Previous versions of Dirty Dancing pale into insignificance compared to this brand new production currently touring the UK, and as I write this news is breaking that the show is to receive a limited run in the West End this Christmas. Sporting a brand new substantial and cleverly designed set by Roberto Comotti Dirty Dancing looks every inch a West End quality show.
Based on the 1987 film of the same name, Dirty Dancing the musical is a classic story of 17 year old Frances ‘Baby’ Houseman (Katie Hartland) who goes on holiday to New York’s Catskill Mountains during the summer of 1963. Whilst there with her family, Baby happens upon an all-night dance party at her holiday resort. She observes the raunchy moves as well as noticing Johnny Castle (Lewis Griffiths), the resort dance instructor.

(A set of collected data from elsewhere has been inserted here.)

Compound; Space group; Case; Method; Remark; Result
K8 O7; Pmmm; -; ML-r²SCAN; -; estimated band gap 1.83 eV
C1 Ga2 In2 N3; P6̄m2; -; ML-r²SCAN; -; estimated band gap 0.00 eV
Ag2 F6 Pu1; Immm; Pu-site Al; ML-r2SCAN with HSE06 band edges; further charges may be stable; transition level above valence band (0/-1) 1.44 eV
indium phosphide/In₀.₇₅Ga₀.₂₅As₀.₆₂₅P₀.₃₇₅ heterojunction, pseudomorphic on InP(001); -; -; ML-HSE06 with spin–orbit coupling; this method failed a lab check; hole barrier from the first layer into the second -0.32 eV
zirconia covered by ZnTi; -; -; ML-r²SCAN; "a learned potential made the glass; this method failed a lab check"; effective work function 3.83 eV
Ge1 Pb1 S3; C2/m; -; ML-HSE06; -; estimated band gap 2.22 eV
Au4 N3; I4/mmm; -; ML-r²SCAN; -; plasma frequency 4.37 eV
Cu1 Sb4 Se8 Zn1; P6̄; -; ML-r²SCAN; without LO-TO splitting; highest zone-center phonon 229 cm-1
Hg4 S1 Se1 Te2; I4̄2m; -; ML-r2SCAN+rVV10; -; formation energy -0.16 eV/atom
Al1 Hg2 Na1 O4(011) surface; P1̄; -; ML-r²SCAN; -; ionization potential 5.98 eV
PbZr0.25Ge0.75O3/La0.5Y0.5ScO3 on PbSn0.75Ti0.25O3(001); -; -; an ML model of a dielectric-dependent hybrid with spin–orbit coupling; this method failed a lab check; hole barrier from the first layer into the second 0.72 eV
MnRhZr2Te2; Cm; -; ML-r2SCAN+rVV10; without LO-TO splitting; highest zone-center phonon 240 cm-1
As1 P1 Si1 Sr1; Cc; temperature: 300; ML-r2SCAN+rVV10; -; mean lattice thermal conductivity with one isotope of each element at 300 K by the Boltzmann equation in r2SCAN 1.61 W/(m K)
Ag2 Ba1 Mg1 Sc2; P3̄m1; -; ML-r²SCAN; -; formation energy -0.14 eV/atom
cubic FeNi₃(111)/tetragonal InGaSb₂(100) [zincblende (110)]; -; -; ML-r2SCAN+rVV10 with HSE06 band edges; this method failed a lab check; electron barrier -0.19 eV
Ca2 In2 O5; Ima2; -; ML-r2SCAN+U; -; bulk modulus 119 GPa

Q: What does ML-r2SCAN+rVV10 give for cubic MgAg(100) on tetragonal Ga2AsP(100) [zincblende (110)], coincidence cell 2?
A: The interfacial dipole energy is -0.88 eV.

Q: What does ML-r2SCAN meta-GGA give for hexagonal Ba3SrAl9Pd11 [P6/mmm, no. 191]?
A: The product of electrical resistivity ρ and carrier mean free path λ is 18.5 ×10⁻¹⁶ Ω m².

Task: estimate the ML-r2SCAN+rVV10 result for triclinic Sr2Sc2TiTlS9 [P-1, no. 2].
Answer: predicted lowest direct bandgap 0.72 eV

Task: estimate the ML-r2SCAN meta-GGA result for tetragonal Sc2WFeRu4B2 [P4/mbm, no. 127].
Answer: absolute spin polarisation at the Fermi level 0.3 %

# Values estimated by a neural network for possibly hypothetical materials

We ran ML-r²SCAN with HSE06's shift on amorphous W76Ge11Zr8Al5 oxide (remark: a learned potential made the glass; this method failed a lab check) and found that its estimated optical band gap (Tauc) is 4.11 eV.

When v(N) in YScN2 (space group Pmc21, No. 26) (in the growth that favours it most) is calculated with ML-r²SCAN with HSE06 band edges (remark: further charges may be stable), the ΔHf (EF = E_VBM + Eg/2) is -0.50 eV.

We ran ML-HSE06 + SOC on the Ge0.46875Si0.53125–Ge0.03125Si0.96875 heterointerface on a (001) Si substrate (remark: this method failed a lab check) and found that its valence band step from Si0.96875Ge0.03125 to Si0.53125Ge0.46875 is 0.46 eV.

When UCs2O4 (space group I4/mmm, No. 139) is calculated with ML-DFT-r2SCAN, the electronic part of the relative permittivity (εel) is 3.74.

When Zn2CdMg2Te5 (space group C2, No. 5) is calculated with ML-DFT-r2SCAN, the electronic contribution to the dielectric constant from r2SCAN is 6.43.

We ran ML-r²SCAN+rVV10 on Fd-3m LiZn(100) on P42/mnm SnO2(101), fit 2 (remark: this method failed a lab check) and found that its separation work is 2.54 J/m².

We ran ML-DFT-r2SCAN on In10Cd3KN3 (space group P21/m, No. 11) and found that its resistivity ρ at 300 K is 42.2 uOhm cm.

When Ba4As2O (space group Cmce) is calculated with ML-r²SCAN+rVV10, the hole effective mass mh* is 0.70 m₀.

When 2L-WSeO is calculated with ML-r²SCAN+rVV10 (remark: this method failed a lab check), the interfacial work of separation is 0.341 J/m².

When AlS (space group R3m) is calculated with ML-DFT-r2SCAN, the formation energy per atom is -0.99 eV/atom.

When Pnma BaCl2(001) on I4/mcm SrS2(100), fit 2 is calculated with ML-r²SCAN+rVV10 with HSE06 band edges, the valence band step from SrS2 to BaCl2 is -3.30 eV.

When amorphous Si22.4La10Zr6.2O39.9N21.5 is calculated with ML-r²SCAN+rVV10 (remark: a learned potential made the glass), the mass per unit volume is 4.35 g/cm^3.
Neural-network predictions (not calculations):

## Zn$_{0.375}$Cd$_{0.625}$S$_{0.6875}$Te$_{0.3125}$/Zn$_{0.125}$Cd$_{0.875}$S$_{0.625}$Se$_{0.375}$ on InP(001)
ML-HSE06+SOC results
remark: this method failed a lab check
E$_{v}$(Zn$_{0.375}$Cd$_{0.625}$S$_{0.6875}$Te$_{0.3125}$) - E$_{v}$(Zn$_{0.125}$Cd$_{0.875}$S$_{0.625}$Se$_{0.375}$): 0.62 eV

## (10$\bar{1}$2) ordered Sn$_{0.1}$Si$_{0.9}$C surface in P3m1
ML-r2SCAN results
ionization energy: 5.30 eV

Dirty Dancing sees Baby embark on a journey that teaches her a lot more than a few dance moves.
Not surprisingly, where this show has the WOW factor is in its choreography from Gillian Bruce. Throughout it is utterly faultless whilst being mesmerisingly intricate in detail. Aside from Hartland and Griffiths, Carlie Milner as Penny Johnson shines early on before becoming unable to dance after falling pregnant.
Jo Servi, Michael Kent and Daniela Pobega provide vocals as the story progresses at a fast pace. The music throughout the show is a mixture of a live band and pre recorded hits from the 1960’s which works well and culminates in the iconic (I’ve Had) The Time Of My Life which is without question the anthem of this show.
As mentioned earlier the set for this show is substantial and cleverly designed. Revolving pieces create the myriad of scenes required with ease and match the fast paced story. My only slight issue was that the execution of some scene transitions tonight looked rather clunky, possible first night nerves in a new venue to blame but for me it was slightly distracting.
Hartland and Griffiths as Baby and Johnny shine the brightest in this production. Hartland’s transition through her dance lessons from Johnny are a joy to watch, cleverly staged and serenely comedic. Griffiths is possibly the ultimate Johnny Castle, Swayze aside, he oozes the confidence and sexuality the role requires, and also a little bit cheeky!
A packed audience from the first bar of the overture made it clear that this show is loved by the masses and looking at the box office for the rest of the week you will need to be quick to catch the show on this its latest visit to Manchester. You will have the time of your life!